A panel discussion  Feb.16 addressed journalists' challenges in conflict reporting when technology has led to proliferation of both information and misinformation.

The panel, organized by the International Correspondents' Committee, consisted of Laetitia Courtois, permanent representative to the UN as the head of the International Committee of the Red Cross (ICRC) New York delegation, Jody Ginsburg from the  Committee to Protect Journalists and Wall Street Journal national security reporter Vivian Salama. Former Club President Jen Judson moderated the discussion.

Salama commented that she wouldn't have expected an all-woman panel on conflict reporting when she started covering the Iraq war 20 years ago.
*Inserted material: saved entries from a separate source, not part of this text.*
{"formula": "Al1 O3 V1", "sg": "R3c, No. 161", "case": "(0001) surface", "xc": "DFT-r2SCAN", "remark": "may be polar", "E_surf [J/m²]": 1.63}
{"formula": "Cr2B", "sg": "I4/mcm", "xc": "DFT-r2SCAN", "shear modulus μ [GPa]": 205, "elastic modulus (E) [GPa]": 504}
{"formula": "CuZr4Te8", "sg": "F-43m", "xc": "DFT-r2SCAN", "enthalpy of formation [eV per atom]": -0.95}
{"formula": "antiperovskite La₃AlN", "xc": "DFT-r2SCAN", "dω/dP of the highest-frequency Γ-point mode [cm⁻¹ per GPa]": 7.67, "Gruneisen parameter of the highest-frequency Gamma-point phonon": 1.75, "lowest mode Grüneisen parameter among Γ-point phonons above 50 cm⁻¹": -0.62, "bulk modulus under hydrostatic pressure [GPa]": 69, "highest Γ-point phonon frequency without LO–TO splitting [cm⁻¹]": 303}
{"formula": "O9 Sc4 Sr3", "sg": "R3, No. 146", "xc": "DFT-HSE06", "computed bandgap energy [eV]": 5.07}
{"formula": "AsTeSe", "sg": "C2/m", "xc": "DFT-HSE06", "computed Eg (direct) [eV]": 0.44, "computed band gap in the presence of spin-orbit coupling [eV]": 0.23}
{"formula": "Ga4 O8 Sn1", "sg": "C2/m, No. 12", "case": "(010) surface", "xc": "r2SCAN+rVV10", "depth of the valence band maximum below the vacuum level in semilocal DFT [eV]": 7.25, "electron affinity Eea calculated with a semilocal XC functional [eV]": 4.32}
{"formula": "Cu1 Li1 Te1", "sg": "F4̄3m, No. 216", "case": "neutral missing copper atom", "xc": "r2SCAN+rVV10", "vacancy-induced change in total magnetic moment [Bohr magnetons]": 0.00}
{"formula": "LiCo3O6", "sg": "C2/m", "xc": "DFT-r2SCAN", "shear modulus μ [GPa]": 45, "elastic modulus (E) [GPa]": 115}
{"formula": "N2 Sc3 Si1", "sg": "P6₃/mmc, No. 194", "case": "(101̄1) surface", "xc": "DFT-r2SCAN", "E_surf [J/m²]": 1.63}
{"formula": "Ga5 V2", "sg": "P4/mbm, No. 127", "case": "(401) surface", "xc": "DFT-r2SCAN", "E_surf [J/m²]": 1.59}
{"formula": "Ba12TiRu3O28", "sg": "P1", "xc": "DFT-HSE06", "computed bandgap energy [eV]": 0.37}
{"formula": "Rh2 Si9 Sr1", "sg": "C2/c, No. 15", "xc": "DFT-r2SCAN", "magnetization M [μ_B/atom]": 0.00}
{"formula": "Ca1 Ga1 La1", "sg": "P6₃/mmc, No. 194", "xc": "r2SCAN+rVV10", "shear modulus μ [GPa]": 30, "elastic modulus (E) [GPa]": 73}
{"formula": "Cd1 Mg1 Se2", "sg": "Pna2₁, No. 33", "xc": "r2SCAN+U, scaled to measurement", "photoluminescence (PL) emission energy of divalent manganese from r2SCAN with a Hubbard U correction [eV]": 2.28}
{"formula": "Ag1 Pt4", "sg": "R3̄m, No. 166", "case": "(011̄2) surface", "xc": "DFT-r2SCAN", "E_surf [J/m²]": 1.61}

According to PBE, the (111) surface of L12 FePd3 (space group Pm-3m) (6.7 Å film) has a total magnetic moment per atom of 1.04 μ_B/atom.
According to rev-vdW-DF2, an ultrathin sheet of GeBi2SeTe3 (space group R3m) (1-layer-thick film) (remark: doubtful: the gap is so narrow that the bands may be crossed or inverted) has a calculated min. direct gap of 0.497 eV.
According to r2SCAN, the AlBN2 (11-20) surface (space group R3m) (t_film = 4.3 Å) has an E_vac − E_VBM of 4.97 eV.
According to PBEsol, cotunnite-type CaF2 has a volume of 12.2 Å³/atom. As measured, CaF2 (Fm-3m) has a volume of 13.59 Å³/atom (diffraction).
At the GFN1-xTB (tight binding) level, Al3As2P (space group Cmc2_1) shows a G_VRH of 31.71 GPa, a Young's modulus (Voigt–Reuss–Hill average) of 82.33 GPa, a frequency of the highest optical mode at Γ in the computed cell of 404.5 1/cm and an AlP–AlAs mixing energy (P63mc endmembers as reference) of -25.40 meV atom⁻¹.
At the r2SCAN level, the (11-20) surface of HfTaNb2N4 (space group P3m1) (7.5 Å film) shows a N(E) within ~0.2 eV of E_F of 0.535 states/eV per atom.
At the PBEsol level, the PtCoGeSi (100) surface (space group P2_1) (t_film = 14.3 Å) shows an average nearest-neighbor distance of 2.354 Å, a vertical distance between the film's topmost and bottommost nuclei of 12.68 Å and a closest atom–atom distance of 2.286 Å.
At the MACE-MPA-0+D3(BJ) (machine-learned potential) level, a neutral H interstitial in wurtzite BAs (space group P63mc) (36-atom cell, As-rich) shows an E_f of 1.03 eV.
According to PBE+D3(BJ), an ultrathin sheet of VTaS5 (space group Pmm2) (1-layer-thick film) has a calculated band gap of 0.00 eV.
According to PBEsol, a neutral tellurium-on-selenium antisite defect (Te_Se) in Zn2SeTe (space group R3m) (+0.5% biaxial strain in the (0001) plane (cubic {111}), 28-atom supercell) has an average nearest-neighbor outward relaxation at the defect site of 0.133 Å and a maximum displacement of a host atom from its unrelaxed position of 0.149 Å.
According to LDA, a neutral vacant molybdenum site (Va_Mo) (site 2 of 2) in MoAs (space group P6_3/mmc) (calculated in a cell of 32 atoms) has a N(E) within ~0.4 eV of E_F of 0.500 states/eV per atom.
According to PBE, the (0001) surface of Zr2Ta3 (space group R-3m) (9.8 Å film) has a calculated band gap of 0.00 eV.
According to r2SCAN, the InScO3 (11-20) surface (space group R3c) (t_film = 8.1 Å) has an E_vac − E_VBM of 6.79 eV.
According to r2SCAN, Hf substituting for Ti in TiSi (space group Cmmm) (25% Hf) has a N(E) within ~0.4 eV of E_F of 0.554 states/eV per atom.
At the optB86b-vdW level, the NiPtRu2 (110) surface (space group Pmmm) (t_film = 4.3 Å) (remark: doubtful: it includes the strain energy of another functional's geometry) shows a surface energy σ of 2.27 J m⁻².
According to HSE06@PBE, an ultrathin sheet of CdI2-type MgI2 (space group P-3m1) (3 ML) has a calculated band gap of 4.56 eV.
According to PBE+D3(BJ), Ga4Te2SeS (space group Pm) has a calculated min. direct gap of 0.587 eV.
According to r2SCAN, PdCrO2 (space group C2/m) has a N(E) within ~0.4 eV of E_F of 0.150 states/eV per atom and a highest spin magnetic moment among all atomic sites of 2.248 μ_B. When PdCrO2 (R-3m) is measured, the ordered moment is 2.2 μB (for Cr, at 2 K, by neutron diffraction, on a single crystal).
At the PBE level, the (11-20) surface of Cd3S2Te (space group P-3m1) (8.0 Å film) shows an E_vac − E_CBM of 4.71 eV.
At the PBE+D3(BJ) level, the GaCa4LiAs4 (010) surface (space group Cm) (t_film = 8.5 Å) shows an E_vac − E_VBM of 3.81 eV.
At the PBE level, indium replacing silicon (In_Si) (site 2 of 5) in Ge9Si5 (space group Cm) (1/15 substitution) (remark: doubtful: it includes the strain energy of another functional's geometry) shows an energy of substitution of 0.64 eV.
According to rev-vdW-DF2, a sheet of CdMnCl4 (space group P2/m) (1 layer) has a formation energy per atom of -1.14 eV atom⁻¹.
According to LAK, Ga4PBi2Sb (space group I-42m) (remark: doubtful: it includes the strain energy of another functional's geometry) has a formation energy per atom of -0.15 eV atom⁻¹.
At the LAK level, hydrogen replacing oxygen (H_O) (5-fold site) in Na2RbBO3 (space group Pmmn) (dopant: H, 16.7%) (remark: doubtful) shows a total spin moment per cell of 0.108 μ_B and a highest spin magnetic moment among all atomic sites of 0.004 μ_B.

She noted that technology had changed war coverage.

"In the earliest days, where if you didn't have access to a certain area, it was basically a black hole for information. With Twitter, technology, and social media, citizen journalism has taken on a new life form. There are ways to get information, but verifying information still is a challenge," she said. War has become asymmetrical, with a proliferation of actors, making it unclear what the rules of the conflict are, Ginsburg noted. Although propaganda has always been a feature of war, the difference now is that "we have the volume, the scale, and the speed of disinformation as part and parcel of the physical warfare," which places journalists at greater risk while reporting from the frontline, she said. The nature of modern warfare also makes the work of organizations like the ICRC, which works in areas of conflict and armed violence as a neutral and impartial humanitarian actor, more challenging. Courtois said. It makes it more difficult to engage and build relationships with state and non-state actors to protect and assist people in conflict. The role of journalists in a conflict is to get the information out, hold leaders accountable, and tell the stories of people who don't have a voice, but it is much more challenging to do it in a war zone when facts become weaponized, she said.. Ginsburg cited the example of the AP report on Mariupol, where the Russians accused the people of being actors. "In my lifetime, I've never seen such brazen attempts to discredit what's to me really clearly true… But because we're in a space now where we've now been all taught to mistrust everything…the Russians were able to turn something which should have been uncontestable into something that then suddenly became doubtful," she said. The war in Ukraine is completely different from the past because the Ukrainians want to give you access so you can tell the world what is happening to them, said Salama.  During wars in Iraq, Afghanistan and Syria, particularly in Iraq and Syria, where journalists were looked at with suspicion, hotspots were too risky.. Misinformation can really cost lives and disrupt the humanitarian response on the ground, Courtois said. Although misinformation has always existed, the level of sophistication of deep fakes, for example, makes an already challenging situation worse, said Salama.

The panel concluded with a spirited Q&A session. The panel thanked Dominique Maria Bonessi, Communications Officer/Podcast Producer at ICRC, for organizing this event from start to finish.